# Directions
Please give a word-for-word repeat of the line containing "NbNiAl2 (I-4m2), +3% biaxial strain in the (001) plane, other" and all lines that come after it in the entries below, ending at the last line.

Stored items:
----------------
Relaxed structures: NbNiAl2

Biaxial strain was applied to NbNiAl2 in the (001) plane. Positive strain is tensile. The atoms and the rest of the lattice relaxed, so that the only stress is the imposed one.

NbNiAl2 (I-4m2), -1.5% biaxial strain in the (001) plane, relaxed in PBEsol:
{"group": "I-4m2", "cell": {"a": 3.717, "c": 8.239}, "sites": [["Al", "2b", 0, 0, 0.5], ["Al", "2c", 0, 0.5, 0.25], ["Nb", "2a", 0, 0, 0], ["Ni", "2d", 0, 0.5, 0.75]]}

NbNiAl2 (I-4m2), +1.5% biaxial strain in the (001) plane, relaxed in PBEsol:
{"group": "I-4m2", "cell": {"a": 3.83, "c": 7.954}, "sites": [["Al", "2b", 0, 0, 0.5], ["Al", "2c", 0, 0.5, 0.25], ["Nb", "2a", 0, 0, 0], ["Ni", "2d", 0, 0.5, 0.75]]}

NbNiAl2 (I-4m2), +3% biaxial strain in the (001) plane, relaxed in PBEsol:
{"group": "I-4m2", "cell": {"a": 3.887, "c": 7.814}, "sites": [["Al", "2b", 0, 0, 0.5], ["Al", "2c", 0, 0.5, 0.25], ["Nb", "2a", 0, 0, 0], ["Ni", "2d", 0, 0.5, 0.75]]}

NbNiAl2 (I-4m2), +3% biaxial strain in the (001) plane, other dimensions held, relaxed in PBEsol:
{"group": "I-4m2", "cell": {"a": 3.887, "c": 8.095}, "sites": [["Al", "2b", 0, 0, 0.5], ["Al", "2c", 0, 0.5, 0.25], ["Nb", "2a", 0, 0, 0], ["Ni", "2d", 0, 0.5, 0.75]]}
----------------
# Solution for this task
NbNiAl2 (I-4m2), +3% biaxial strain in the (001) plane, other dimensions held, relaxed in PBEsol:
{"group": "I-4m2", "cell": {"a": 3.887, "c": 8.095}, "sites": [["Al", "2b", 0, 0, 0.5], ["Al", "2c", 0, 0.5, 0.25], ["Nb", "2a", 0, 0, 0], ["Ni", "2d", 0, 0.5, 0.75]]}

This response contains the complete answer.